Ἐγεγράφειν μὲν ἤδη σοι καὶ πρότερον δηλῶν ἐν οἷς εἴην καὶ ὡς ὑπὸ πενίας κινδυνεύοιμι μόνος ἄμοιρος εἶναι τῆς ἑορτῆς, ἣν ἐπήγγελκας, ἔτι καὶ τοῦτο προσθεὶς—μέμνημαι γάρ—ἀλογώτατον εἶναι τοὺς μὲν ἡμῶν ὑπερπλουτεῖν καὶ τρυφᾶν οὐ κοινωνοῦντας ὧν ἔχουσι τοῖς πενεστέροις, τοὺς δὲ λιμῷ διαφθείρεσθαι, καὶ ταῦτα Κρονίων ἐνεστώτων. ἐπεὶ δέ μοι τότε οὐδὲν ἀντεπέστειλας, ἡγησάμην δεῖν αὖθις ἀναμνῆσαί σε τῶν αὐτῶν. ἐχρῆν γάρ σε, ὦ ἄριστε Κρόνε, τὸ ἄνισον τοῦτο ἀφελόντα καὶ τὰ ἀγαθὰ ἐς τὸ μέσον ἅπασι καταθέντα ἔπειτα κελεύειν ἑορτάζειν. ὡς δὲ νῦν ἔχομεν, μύρμηξ ἢ κάμηλος, ὡς ἡ παροιμία φησί.
The proverb seems otherwise unattested. It doesn't appear in Renzo Tosi's dictionary of Greek and Latin proverbs. Commentators on Matthew 19.24 (the camel and the eye of the needle) sometimes cite it.
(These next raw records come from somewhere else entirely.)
Calculated properties

Y$_7$Ni$_2$TeSe (Imm2, #44), uniaxial ε_[001] = +1%, ε$_⊥$ = 0 / GGA-PBEsol / strain energy: 0.756 meV/atom / σ$_{uniaxial}$ (tensile > 0): 0.921 GPa
Au$_3$AgSn$_3$ (Cm, #8), +1% biaxial strain in (100), no Poisson relaxation / SevenNet-l3i5 (machine-learned potential) / strain energy: 1.829 meV/atom / mean in-plane stress (negative in compression): 1.231 GPa
Ag$_2$GeSSe$_2$ (Cmc2$_1$, #36), -2.4% (001) biaxial strain / PET-OMAD-S (machine-learned potential) / strain energy: 7.295 meV/atom / mean in-plane stress (negative in compression): -2.141 GPa
BaSrAl$_4$S$_8$ (C222, #21), +2% biaxial strain in (100), no Poisson relaxation / GGA-PBEsol / strain energy: 4.793 meV/atom / mean in-plane stress (negative in compression): 1.487 GPa
B2 NiMn (Pm$\bar{3}$m, #221), uniaxial [001] strain of -2% / PET-OMat-S (machine-learned potential) / strain energy: 0.836 meV/atom / σ$_{uniaxial}$ (tensile > 0): -1.198 GPa
Si$_5$Ge$_3$Sn$_2$ (Cm, #8), uniaxial ε_[001] = +1.5%, ε$_⊥$ = 0 / r²SCAN / strain energy: 2.432 meV/atom / σ$_{uniaxial}$ (tensile > 0): 2.345 GPa
CaPb$_3$ (Pm$\bar{3}$m, #221), -1% (001) biaxial strain / LDA / strain energy: 0.927 meV/atom / mean in-plane stress (negative in compression): -0.557 GPa
GaAl4P2As3 (R3m), +1.8% shear strain between [11-20] and [0001] / SevenNet-l3i5 (machine-learned potential) / strain energy: 0.680 meV/atom / τ$_{shear}$: 0.541 GPa
Ag$_2$PdO$_2$ (Immm, #71), +2% (010) biaxial strain / r2SCAN+rVV10 / strain energy: 4.902 meV/atom / mean in-plane stress (negative in compression): 2.927 GPa
Ca$_2$H$_3$Br (P$\bar{3}$m1, #164), uniaxial ε_[0001] = +1.6%, ε$_⊥$ = 0 / r²SCAN / strain energy: 0.884 meV/atom / σ$_{uniaxial}$ (tensile > 0): 1.377 GPa
W$_3$MoO$_{12}$ (Pmm2, #25), -0.5% (010) biaxial strain / SevenNet-l3i5 (machine-learned potential) / strain energy: 0.516 meV/atom / mean in-plane stress (negative in compression): -1.157 GPa
Co$_4$Ga (I4/m, #87), -2.4% (001) biaxial strain / GGA-PBEsol / strain energy: 10.13 meV/atom / mean in-plane stress (negative in compression): -6.711 GPa
In$_4$C$_3$ (R$\bar{3}$m, #166), uniaxial [11$\bar{2}$0] strain of +1.5% / PET-MAD-S 1.6 (machine-learned potential) / strain energy: 1.866 meV/atom / σ$_{uniaxial}$ (tensile > 0): 2.314 GPa
Fe$_5$Co$_2$ (C2/m, #12), uniaxial [010] strain of +1.5% / EAM (force field) / strain energy: 0.764 meV/atom / σ$_{uniaxial}$ (tensile > 0): 1.440 GPa
Mn$_3$Fe$_2$Co$_2$ (Fmmm, #69), uniaxial [001] strain of +0.8% / PET-OMat-S (machine-learned potential) / strain energy: 0.455 meV/atom / σ$_{uniaxial}$ (tensile > 0): 1.651 GPa
Tl2RhF6 (Fm-3m), -3% uniaxial strain along [110] / PET-OMat-S (machine-learned potential) / strain energy: 0.605 meV/atom / σ$_{uniaxial}$ (tensile > 0): -0.356 GPa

Erasmus, Adagia I.v.47 (tr. R.A.B. Mynors):
Μύρμηξ ἡ κάμηλος, Ant or camel. Referring to things which are violently unequal, and now tiny, now huge, just as if a camel were to be turned all at once into an ant. Lucian, in the Saturnalia, letter 1: 'But as we now live, "ant or camel," as the proverb says.' He is speaking of the unequal distribution of wealth among mortals, so that one has more than enough and another is in dire need. It can aptly be used too of persons who are inconsistent, and go to extremes in either way. Euripides describes this kind of man in the Troades [67-68]: 'Why do you jump from one mood to another? You hate and love excessively whomsoever you chance upon.'

Μύρμηξ ἡ κάμηλος, id est Formica camelus. De vehementer inaequalibus et modo minimis modo maximis, quod perinde sit quasi repente camelus in formicam vertatur. Lucianus in prima epistola Saturnalium: Ὡς δὲ νῦν ἔχομεν, μύρμηξ ἡ κάμηλος, ὡς ἡ παροιμία φησί, id est Nam ut nunc vivitur a nobis, formica camelus, quemadmodum proverbio dicitur. Loquitur de opibus inaequaliter inter mortales distributis, ut huic plurimum supersit, huic multum desit. Neque intempestive dicetur in eos, qui sibi non constant in utranque partem immodici. Quod genus hominem describit Euripides in Troadibus:
Τί δ' ὧδε πηδᾶς ἄλλοτ' εἰς ἄλλους τρόπους;
Μισεἶς δὲ λίαν καὶ φιλεἶς ὃν ἄν τύχῃ
, id est

Quid ita modo hos, modo in hosce mores transilis?
Odisti acerbe amasque nimium quemlibet.